When I wonder about God, I wonder what fish wonder about water. Do they think about water? Do they appreciate water? Do they challenge the existence of water? Do they realize water surrounds them? Connects them? Do they even need to know water is essential for their life?
What is God?
Humanity’s relationship with God is similar to a fish’s relationship with water. God is the connective tissue between all things. God is everything we are not. The light that surrounds our existence. The air that nurtures us. The gravity that tethers us all to the earth. God is the love that flows through us. God is the hope that unites us. God is the joy we share. God is the nothingness we experience. God exchanges our energy. God collects the wisdom of our ancestors.
God created us so we could create God in our heart and minds.

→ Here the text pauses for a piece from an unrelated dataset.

We ran the bands' velocities (r2SCAN, with PBEsol's spin-orbit correction) on Zr4PbC3 [R-3m] and found that its ħω_p (r2SCAN, incl. any SOC correction) is 3.98 eV. We ran the bands' velocities (r2SCAN, with PBEsol's spin-orbit correction) on thorium dodecaboride (ThB12) [Fm-3m] and found that its ħω_p (r2SCAN, incl. any SOC correction) is 5.85 eV. We ran the bands' velocities (r2SCAN, with PBEsol's spin-orbit correction) on HfNiBe4 [P-6m2] and found that its ħω_p (r2SCAN, incl. any SOC correction) is 4.46 eV. We ran the bands' velocities (r2SCAN, with PBEsol's spin-orbit correction) on SrLa3Te4 [Cmmm] and found that its ħω_p (r2SCAN, incl. any SOC correction) is 3.75 eV. When TaW7 [P4/mmm] is calculated with the bands' velocities (r2SCAN, with PBEsol's spin-orbit correction), the ħω_p (r2SCAN, incl. any SOC correction) is 5.82 eV. We ran the bands' velocities (r2SCAN, with PBEsol's spin-orbit correction) on Hf2CBi [P63/mmc] (spin-orbit: if heavy) and found that its ħω_p (r2SCAN, incl. any SOC correction) is 5.30 eV. When Sc4GeTe3 [R3m] (spin-orbit: if heavy) is calculated with the bands' velocities (r2SCAN, with PBEsol's spin-orbit correction), the ħω_p (r2SCAN, incl. any SOC correction) is 2.72 eV. We ran the bands' velocities (r2SCAN, with PBEsol's spin-orbit correction) on Zr6ZnBi2 [P-62m] and found that its ħω_p (r2SCAN, incl. any SOC correction) is 2.55 eV. When Y2Ir2Ge [C2/c] is calculated with the bands' velocities (r2SCAN, with PBEsol's spin-orbit correction), the ħω_p (r2SCAN, incl. any SOC correction) is 2.25 eV. When Hf2Ge [I4/mcm] is calculated with the bands' velocities (r2SCAN, with PBEsol's spin-orbit correction), the ħω_p (r2SCAN, incl. any SOC correction) is 3.74 eV. When Ta2MoS6 [Cm] is calculated with the bands' velocities (r2SCAN, with PBEsol's spin-orbit correction), the ħω_p (r2SCAN, incl. any SOC correction) is 2.66 eV. When CsTi3Bi5 [P6/mmm] is calculated with the bands' velocities (r2SCAN, with PBEsol's spin-orbit correction), the ħω_p (r2SCAN, incl. any SOC correction) is 3.44 eV. When Hf2ZrSb [Cmcm] is calculated with the bands' velocities (r2SCAN, with PBEsol's spin-orbit correction), the ħω_p (r2SCAN, incl. any SOC correction) is 3.55 eV. When BaAuSn [Imm2] is calculated with the bands' velocities (r2SCAN, with PBEsol's spin-orbit correction), the ħω_p (r2SCAN, incl. any SOC correction) is 2.10 eV. When Ti2Ta2C3 [C2/m] is calculated with the bands' velocities (r2SCAN, with PBEsol's spin-orbit correction), the ħω_p (r2SCAN, incl. any SOC correction) is 2.53 eV. We ran the bands' velocities (r2SCAN, with PBEsol's spin-orbit correction) on PaSc3Pd12 [P4/mmm] and found that its ħω_p (r2SCAN, incl. any SOC correction) is 3.04 eV.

God should not be personified. There is no pronoun in our language to encompass the entire composition of God. The closest word is the “everything,” but God is more than everything. God is more than all things we know to be true and untrue. God is everything there is, everything there was, everything there will be and everything there never will be.
Why wonder about God?
A fish doesn’t need to think about water to be a part of the water. Humans don’t need to think about God to be a part of God, so why think about God?

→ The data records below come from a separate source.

Computed values

Compound	Space group	Case	Method	Remark	Result	observed
TeSO4	Cc, no. 9	-	G0W0@r²SCAN (with r²SCAN's spin-orbit coupling added)	-	computed E_g^dir (G0W0+SOC) 5.35 eV; computed G₀W₀+SOC gap difference E_g(direct) − E_g(fundamental) 0.34 eV	-
NaNi6Ge4	P-6m2	-	DFT-r2SCAN	-	V/N 13.2 Å^3/atom	-
ZrNiCd	Cmcm, no. 63	-	DFT-r2SCAN	-	volumetric mass density 8.11 g/cm^3; E_compound − E_competing phases -18 meV/atom; energy of cohesion 4.17 eV atom⁻¹; Fermi-level density of states 0.39 per eV per atom	-
Ca3UO6	P21/c	-	DFT-r2SCAN	-	V/N 14.1 Å^3/atom	Ca3UO6 (P21): volume 14.16 Å³/atom (diffraction)
Cd3GaSbTe3	R3m, no. 160	-	r²SCAN+rVV10	-	volumetric mass density 5.71 g/cm^3; E_compound − E_competing phases 73 meV/atom; energy of cohesion 2.53 eV atom⁻¹	-
Sr8Y3Cu8GaNb4O32	Imm2, no. 44	-	DFT-r2SCAN	-	volumetric mass density 5.88 g/cm^3; E_compound − E_competing phases 34 meV/atom; energy of cohesion 5.70 eV atom⁻¹	-
RuGe2	C2/m, no. 12	-	RPBE	on (20−1)	areal double-layer capacitance C_dl from DFT-RPBE 14.9 μF/cm²; potential of zero charge (RPBE) -0.12 V	-
Cd2MnTeO6	P21/c, no. 14	-	DFT-HSE06	-	maximum on-site magnetic moment 4.21 Bohr magnetons; volume magnetization μ_0M 0.00 T; energy change from FM to the most stable non-FM ordering -10 meV per magnetic atom	-
inverse spinel NiFe2O4(0 0 1) slab	Imma, no. 74	-	r²SCAN+U+rVV10	may be polar	surface energy per unit area 1.78 J/m²	-
Rh4Al13(2 0 -1) slab	C2/m, no. 12	-	DFT-r2SCAN	-	surface energy per unit area 1.37 J/m²	-
Ru5Si3(1 1 0) slab	Pbam, no. 55	-	DFT-r2SCAN	-	surface energy per unit area 2.34 J/m²	-
MnFe3O5	Cmcm, no. 63	-	r²SCAN+U	-	bulk elastic modulus 183 GPa	-
SrMg8Hg3Se12(4 -1 1) slab	P1, no. 1	-	DFT-r2SCAN	-	surface energy per unit area 0.42 J/m²	-
Ca2Pd2Pb	Immm, no. 71	spin polarisation off	DFT-r2SCAN	-	V/N 23.5 Å^3/atom	-
NiP	Pbca, no. 61	-	DFT-r2SCAN	-	formation energy per atom -0.47 eV atom⁻¹	-
SmCu6In6(1 0 0) slab	Immm, no. 71	-	DFT-r2SCAN	-	surface energy per unit area 1.03 J/m²	-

Water didn’t create the fish, so the fish doesn’t have a responsibility to the water. The water is responsible for the fish. Humans don’t have the same relationship with God.

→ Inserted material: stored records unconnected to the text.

Simulation summary

## Pb2BiNbO6 (Amm2), +2% uniaxial strain along [001]
GGA-PBE results
volume: 18.4 Å^3/atom

## GeNbAsO6 (P312)
GGA-PBE results
calculated density: 4.920 g/cm³
mean nearest-neighbour distance: 1.946 angstrom
lattice parameter a: 5.161 angstrom
cell length c: 4.923 angstrom
mean Ge-site bond distance (CN = 6): 2.389 angstrom

## RbLiAu$_{2}$ (P4/mmm, tetragonal), external pressure of 2 GPa
GGA-PBE results
volume: 22.6 Å^3/atom

## Ti$_{2}$Ni$_{2}$GeSi (P2$_{1}$/m, monoclinic), under biaxial strain of +1% in the (010) plane, other dimensions fixed
PET-OMat-S (machine-learned potential) results
strain energy per atom: 2.916 meV per atom
mean in-plane stress σ$_{∥}$ (positive = tensile): 3.373 GPa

Calculated properties

Q: What does GGA-PBEsol give for Hg8SeSTe6 (Amm2, No. 38)?
A: The mixing energy relative to Hg4STe3 and Hg4SeTe3 in the I-42m structure is 0.646 meV per atom.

God is all the coincidences that occurred leading up to the creation of your life. God is responsible for your creation, and God doesn’t exist without you creating God in your consciousness. We have a responsibility to think about God. If we don’t think about God, God doesn’t exist. If God doesn’t exist, our consciousness doesn’t exist. It’s an infinite loop. Thinking about God is the liar paradox that forms our existence.
Additionally, when we realize God is the life force between living creatures, we get a sense of how all things are connected. Our understanding of the relationship between all things help us to navigate our world. It helps us appreciate what we know and don’t know, and it gives us confidence we can influence and improve our collective situation.
How do we experience God?
Could a fish explain how she experiences water? Probably not. A fish doesn’t have context for her life without the water. Can we explain what’s like to experience God? I think we can. We can create context for our life, and then we can remove ourselves from the context to listen for God.
Humanity is bound to linear time. We all have a past. Memories give us a distant access to this past. We can think about life as we lived it once before, but our thoughts about the past are imperfect. We can’t synchronize our senses with the thoughts to truly reexperience something from our past.
We have a future. Our imagination gives us access to the possibilities of this future. The memories from past experiences can be blended with stories we have learned to form thoughts about the times ahead. These thoughts about the time ahead of us is also imperfect. We guess how things will be based on how things were, but we can’t account for all the variables that shape time ahead of us.
The context for our life is the tension between the past and the present. In order to be productive in society, we constantly pull from the past to look towards the future. The demands of learning from the past and preparing from the future distract us from time we actually are living. The now – which can be perfectly realized simultaneously by all sensations – becomes imperfect when we are distracted by the past and the future.
God is not bound to time. God experiences the past, the now and the future all the same. If we can free ourselves from the context of past and future, we can find ourselves aligned with God. We can experience God by fully realizing the perfection of life in the moment.
Beauty is God’s calling signal. Beauty, in any form, will hijack your attention and anchor you in the now. It’s impossible to approach the Grand Canyon and think about anything but the Grand Canyon. Even if just for a brief moment, the overwhelming beauty of the sight will vanquish your thoughts of the past and your worries of the future. You will be in the now. You will be with God.
Conclusion
God is a semordnilap of dog. Be nice to dogs.